RUSH LIMBAUGH, RADIO TALK SHOW HOST (Via telephone): Well, I wanted to -- you know, I saw that you very kindly played some sterling video from my program today, and I saw your follow-up discussion with Steve Moore. And I didn't want to leave anybody confused. I agree totally with what Steve said, that this was the equivalent of a political nuclear blast that happened in California. My only point is, is that without a viable Republican Party that's willing to take up what happened out there and advance as a key agenda of their platform the concept of cutting taxes and reducing as much of this debt as possible, it may as well not have happened.

I mean, you can be -- and Republican Party today is led by people who think that the tax cut item idea as part of their agenda has seen its better days, it's old-fashioned, it's not relevant anymore, just like they don't think Reagan is relevant. People say the era of Reagan is over.

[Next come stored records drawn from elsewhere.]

Relaxed structures from a DFT study of Al on C's site next to As on C's site in C (Fd-3m)

They can include metastable forms and reference structures, such as a clean host or a free molecule. Learned potentials proposed many of the starting structures, and made any amorphous part.

A periodic cell (AlAsC254), relaxed in DD-r2SCAN (17.3% exact exchange):
256
Lattice="-7.0916 7.0916 7.0916 7.0916 -7.0916 7.0916 7.0916 7.0916 -7.0916" pbc="T T T"
C 6.201 6.201 -6.199
C 7.087 5.321 -5.316
C 5.317 7.092 -5.315
C 6.201 4.432 -4.432
C 4.433 6.206 -4.431
C 7.084 3.547 -3.545
C 5.317 5.318 -3.547
C 3.551 7.098 -3.546
C 2.666 2.663 -2.658
C 4.433 4.429 -2.664
C 7.963 4.438 -2.655
C 2.671 6.215 -2.663
C 6.202 6.206 -2.663
C 4.434 7.98 -2.663
C 9.7 2.671 -2.615
C 3.548 1.773 -1.773
C 7.083 1.773 -1.77
C 5.317 3.539 -1.779
C 1.791 3.556 -1.767
C 3.55 5.315 -1.782
C 7.084 5.318 -1.776
C 5.318 7.089 -1.78
C 3.544 8.864 -1.779
C 10.583 1.757 -1.722
C 8.832 3.548 -1.745
C 2.664 0.889 -0.883
C 6.201 0.889 -0.888
C 4.432 2.658 -0.887
C 7.958 2.659 -0.87
C 2.667 4.434 -0.885
C 6.2 4.42 -0.896
C 0.887 6.212 -0.885
C 4.432 6.189 -0.906
C 2.653 7.974 -0.901
C 9.71 0.889 -0.846
C 0.931 2.667 -0.841
C 0 -0.001 0.005
C 3.547 0.004 -0.002
C 7.088 0.006 0
C 10.627 -0.006 0.019
C 1.795 1.777 0.023
C 5.316 1.773 0
C 8.84 1.771 0.024
C 3.549 3.543 0.002
C 7.081 3.54 0.004
C 0.005 3.556 0.019
C 1.771 5.316 -0.001
C 5.319 5.295 -0.023
C 3.542 7.064 -0.032
C 1.741 8.864 -0.031
C 6.202 6.165 0.847
C 4.42 7.934 0.837
C 2.614 9.736 0.842
C 2.657 -0.881 0.885
C 6.208 -0.872 0.881
C 9.748 -0.888 0.895
C 0.889 0.889 0.892
C 4.432 0.889 0.887
C 7.967 0.89 0.899
C 11.519 0.885 0.895
C -0.886 2.663 0.895
C 2.67 2.658 0.899
C 6.199 2.658 0.89
C 9.746 2.658 0.894
C 0.886 4.434 0.895
C 4.432 4.425 0.883
C 7.978 4.423 0.885
C -0.892 6.215 0.899
C 2.653 6.194 0.881
C 0.871 7.974 0.881
C 0.88 11.525 0.885
C 3.415 8.749 1.644
C 5.333 7.04 1.72
C 3.544 -1.76 1.773
C 10.639 -1.775 1.777
C 7.118 -1.741 1.771
C 1.77 0.004 1.775
C 5.319 0.006 1.772
C 8.867 0.009 1.778
C -0.001 1.773 1.776
C 3.55 1.774 1.779
C 7.085 1.773 1.779
C 10.637 1.774 1.777
C -1.775 3.546 1.777
C 1.774 3.543 1.777
C 5.316 3.541 1.773
C 8.866 3.541 1.775
C -0.01 5.315 1.778
C 3.542 5.31 1.77
C 7.097 5.3 1.763
C -1.774 7.098 1.779
C 1.74 7.064 1.771
C -0.008 8.864 1.772
C -1.775 10.632 1.779
C 1.759 10.638 1.773
C 6.248 -2.61 2.648
C 2.609 7.934 2.648
C 9.757 -2.656 2.661
C 2.614 -2.615 2.674
C 0.87 -0.871 2.662
C 4.431 -0.876 2.659
C 7.993 -0.867 2.66
C -0.891 0.889 2.661
C 2.659 0.889 2.66
C 6.202 0.89 2.662
C 9.754 0.891 2.661
C -2.659 2.657 2.661
C 0.885 2.658 2.66
C 4.433 2.658 2.661
C 7.976 2.658 2.661
C -0.892 4.429 2.661
C 2.654 4.425 2.661
C 6.205 4.424 2.656
C -2.659 6.206 2.661
C 0.866 6.189 2.66
C 4.428 6.192 2.656
C -0.891 7.98 2.662
C -2.659 9.749 2.661
C 0.875 9.751 2.659
C 5.319 -1.756 3.547
C 8.887 -1.75 3.547
C 1.741 -1.742 3.547
C -0.009 0.008 3.544
C 3.544 0.006 3.547
C 7.093 0.007 3.546
C -1.774 1.773 3.545
C 1.772 1.773 3.544
C 5.317 1.774 3.546
C 8.864 1.774 3.546
C -3.541 3.54 3.545
C -0.007 3.539 3.545
C 3.545 3.541 3.544
C 7.09 3.542 3.545
C -1.775 5.318 3.546
C 1.749 5.295 3.547
C 5.314 5.306 3.542
C -3.544 7.092 3.545
C -0.008 7.089 3.546
C -1.775 8.865 3.546
C 1.754 8.863 3.547
C -3.543 10.637 3.544
C 7.142 -3.493 3.562
C 3.492 7.04 3.562
C 3.415 -3.417 3.662
C 8.017 -2.62 4.43
C 2.653 -0.872 4.436
C 6.208 -0.876 4.436
C 0.884 0.889 4.429
C 4.434 0.89 4.431
C 7.976 0.89 4.43
C -0.889 2.657 4.428
C 2.662 2.658 4.427
C 6.201 2.658 4.429
C 9.75 2.659 4.43
C -2.66 4.432 4.43
C 0.875 4.42 4.428
C 4.428 4.424 4.434
C 7.981 4.426 4.43
C -4.428 6.201 4.43
C -0.891 6.206 4.43
C 2.619 6.165 4.43
C 6.2 6.18 4.429
C -2.659 7.981 4.429
C 0.875 7.974 4.436
C -0.891 9.749 4.431
C 4.42 -2.61 4.476
C 6.361 -4.237 4.59
C 4.236 7.821 4.59
C 7.097 -1.757 5.326
C 3.542 -1.741 5.346
C 1.772 0.006 5.316
C 5.318 0.007 5.321
C 8.864 0.003 5.313
C 0.001 1.773 5.311
C 3.551 1.773 5.313
C 7.083 1.775 5.311
C -1.773 3.547 5.312
C 1.776 3.54 5.31
C 5.317 3.542 5.319
C 8.861 3.544 5.315
C -3.545 5.321 5.315
C -0.004 5.318 5.313
C 3.535 5.3 5.325
C 7.092 5.313 5.32
C -5.314 7.09 5.32
C -1.776 7.099 5.311
C 1.756 7.085 5.326
C 7.151 -5.27 5.379
C 5.333 -3.493 5.37
C 5.269 7.031 5.379
C 6.2 -6.202 6.23
C 4.428 -4.429 6.218
C 2.653 -2.654 6.217
C 6.202 -2.62 6.245
C 0.887 -0.888 6.198
C 4.432 -0.867 6.222
C -0.884 0.883 6.195
C 2.671 0.89 6.195
C 6.202 0.89 6.204
C -2.66 2.659 6.195
C 0.902 2.659 6.186
C 4.433 2.658 6.205
C 7.962 2.657 6.19
C -4.435 4.434 6.2
C -0.884 4.438 6.191
C 2.657 4.423 6.206
C 6.201 4.426 6.209
C -2.658 6.22 6.19
C 0.878 6.203 6.207
C 4.424 6.16 6.25
C 5.314 -5.315 7.104
C 3.542 -3.543 7.101
C 1.771 -1.772 7.095
C 5.319 -1.75 7.116
C 0.006 -0.007 7.076
C 3.55 0.009 7.095
C 7.084 0.003 7.092
C -1.773 1.772 7.074
C 1.796 1.771 7.069
C 5.317 1.774 7.092
C -3.547 3.546 7.078
C 0.026 3.548 7.06
C 3.547 3.541 7.094
C 7.087 3.544 7.089
C -5.32 5.319 7.091
C -1.773 5.349 7.061
C 1.775 5.319 7.091
C 5.313 5.296 7.115
C 0.925 0.889 7.939
C -0.843 2.671 7.929
C -2.646 4.477 7.934
C 4.432 -2.656 7.986
C 2.667 -0.888 7.977
C 4.433 0.891 7.982
C 2.666 2.658 7.974
C 6.201 2.659 7.979
C 0.897 4.437 7.973
C 4.433 4.42 7.99
C -1.658 3.675 8.735
C 0.05 1.757 8.811
C 3.549 -1.775 8.867
C 1.791 -0.006 8.855
C 3.549 1.774 8.865
C 1.781 3.549 8.862
C -0.73 0.729 9.556
C 0.931 -0.932 9.743
C 2.666 0.885 9.748
C 0.899 2.663 9.747
C 2.67 -2.672 9.752
As -2.63 2.629 9.781
C 1.795 -1.796 10.633
C 0.059 -0.061 10.589
C 1.784 1.777 10.634
Al -1.432 1.431 10.979
C 0.91 0.89 11.52
C 0.884 -0.885 13.296

A periodic cell (AlAsC254, charge +2), relaxed in r2SCAN:
256
Lattice="-7.1201 7.1201 7.1201 7.1201 -7.1201 7.1201 7.1201 7.1201 -7.1201" pbc="T T T"
C 6.228 6.225 -6.224
C 7.123 5.336 -5.336
C 5.34 7.119 -5.336
C 6.228 4.448 -4.449
C 4.451 6.231 -4.449
C 7.114 3.559 -3.559
C 5.34 5.339 -3.563
C 3.565 7.126 -3.561
C 2.679 2.676 -2.669
C 4.451 4.446 -2.676
C 7.996 4.453 -2.665
C 2.681 6.241 -2.674
C 6.229 6.229 -2.675
C 4.452 8.011 -2.674
C 2.671 9.79 -2.671
C 9.727 2.684 -2.613
C 3.563 1.779 -1.779
C 7.108 1.779 -1.776
C 1.798 3.577 -1.78
C 5.338 3.554 -1.786
C 3.565 5.336 -1.792
C 7.114 5.339 -1.785
C 5.34 7.116 -1.791
C 3.559 8.899 -1.785
C 1.783 10.676 -1.776
C 10.601 1.777 -1.726
C 8.86 3.567 -1.748
C 2.675 0.891 -0.885
C 6.224 0.89 -0.889
C 0.92 2.7 -0.859
C 4.45 2.668 -0.891
C 7.986 2.669 -0.872
C 6.225 4.438 -0.901
C 2.678 4.453 -0.89
C 0.892 6.24 -0.887
C 4.45 6.212 -0.913
C 2.666 8.005 -0.903
C 9.744 0.888 -0.85
C 0.006 -0.007 0.011
C 3.563 -0.004 0.004
C 7.114 0.005 0.001
C 10.662 -0.001 0.019
C 1.793 1.781 0.014
C 5.336 1.779 0.001
C 8.874 1.78 0.024
C -0.001 3.577 0.019
C 3.561 3.557 0
C 7.107 3.554 0.004
C 1.777 5.337 -0.002
C 5.339 5.316 -0.025
C 3.552 7.089 -0.038
C 1.772 8.891 -0.007
C 0.003 10.676 0.004
C 6.231 6.19 0.845
C 4.435 7.953 0.828
C 2.674 -0.895 0.895
C 6.234 -0.877 0.887
C 9.786 -0.89 0.899
C 0.894 0.891 0.896
C 4.449 0.89 0.892
C 7.998 0.894 0.902
C 11.563 0.889 0.9
C -0.89 2.676 0.9
C 2.675 2.67 0.897
C 6.223 2.667 0.894
C 9.784 2.67 0.898
C 4.449 4.442 0.885
C 8.009 4.441 0.887
C 0.889 4.453 0.899
C -0.895 6.241 0.902
C 2.66 6.216 0.882
C 0.876 8.005 0.887
C -0.892 9.789 0.892
C 2.665 9.774 0.886
C 0.894 11.565 0.895
C 5.341 7.067 1.702
C 3.486 8.752 1.707
C 3.571 -1.787 1.792
C 10.682 -1.78 1.782
C 7.15 -1.742 1.773
C 1.783 -0.004 1.784
C 5.34 0.005 1.781
C 8.903 0.012 1.786
C -0.001 1.779 1.784
C 3.562 1.779 1.783
C 7.113 1.781 1.786
C 10.677 1.783 1.786
C -1.785 3.562 1.786
C 1.778 3.557 1.782
C 5.335 3.554 1.778
C 8.899 3.558 1.783
C -0.013 5.336 1.786
C 3.552 5.329 1.773
C 7.119 5.321 1.763
C -1.782 7.126 1.786
C 1.74 7.089 1.773
C -0.006 8.899 1.781
C -1.78 10.677 1.783
C 1.786 10.668 1.792
C 2.665 -2.666 2.686
C 9.797 -2.665 2.67
C 6.286 -2.608 2.656
C 0.888 -0.889 2.672
C 4.452 -0.882 2.673
C 8.027 -0.868 2.671
C -0.891 0.889 2.671
C 2.671 0.89 2.671
C 6.228 0.894 2.673
C 9.793 0.896 2.673
C -2.671 2.669 2.672
C 0.888 2.668 2.671
C 4.45 2.668 2.671
C 8.008 2.669 2.672
C -0.897 4.446 2.673
C 2.664 4.442 2.67
C 6.23 4.44 2.664
C -2.67 6.231 2.672
C 0.866 6.212 2.671
C 4.442 6.217 2.663
C -0.896 8.011 2.673
C 2.606 7.953 2.656
C -2.669 9.789 2.671
C 0.881 9.787 2.673
C 5.328 5.322 3.549
C 7.172 -3.482 3.563
C 1.772 -1.773 3.569
C 5.342 -1.756 3.563
C 8.922 -1.755 3.56
C -0.001 0 3.559
C 3.559 0.005 3.562
C 7.123 0.01 3.561
C -1.78 1.779 3.559
C 1.78 1.779 3.557
C 5.34 1.781 3.561
C 8.9 1.783 3.561
C -3.558 3.557 3.561
C -0.007 3.554 3.559
C 3.557 3.554 3.557
C 7.12 3.556 3.561
C -1.784 5.339 3.561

So you have these people in California -- and Steve Moore is right. All over the country, people are scared. They are fed up. They are outraged not just over the spending but over the federal government taking over privately owned businesses unconstitutionally with nobody stopping them. Everybody is saying, When am I going to be next? When's Obama going to decide that he doesn't like what I'm doing and take it over? And they don't see anybody standing up and opposing this. They don't see Republican Party standing up and stopping it.

So my only point is that when you live in a high-tech state like New York or California, you can move to another state that maybe has more favorable living conditions and tax policy. But you can't escape, you can't get away from the long hand of the federal government.

And federalism is key premise of our existence. Separation of power is the separation between federal government and the constituents in the states.

And the stimulus package that Obama is telling the states what they have to do to take the money, and they have to take the money. But you can't escape the long arm of the federal government.

So if Obama decides after spending $10 trillion that we don't have, that he wants to bail California out -- what is it, another $21 billion? Big whoop. The way that will happen is that the people in California and the other 49 states will see their federal taxes go up to bailout California despite the vote that happened yesterday.

Now, the only way this can be prevented is if the Republican Party decides, you know what? We have a great issue here in which we can contrast ourselves with the modern-day radicalism of the Democrat Party. But I do not see them doing it. So until the people in California who voted yesterday and elsewhere around the country have people to vote for who will do for them what the voters in California did, it's irrelevant.

VAN SUSTEREN: Well, what does the Republican Party today stand for. If you were to describe the Republican Party, what is it?

LIMBAUGH: What is the Republican party? Well, the Republican party is a mess right now. I think it's made up of so many different factions, and this happens when parties lose.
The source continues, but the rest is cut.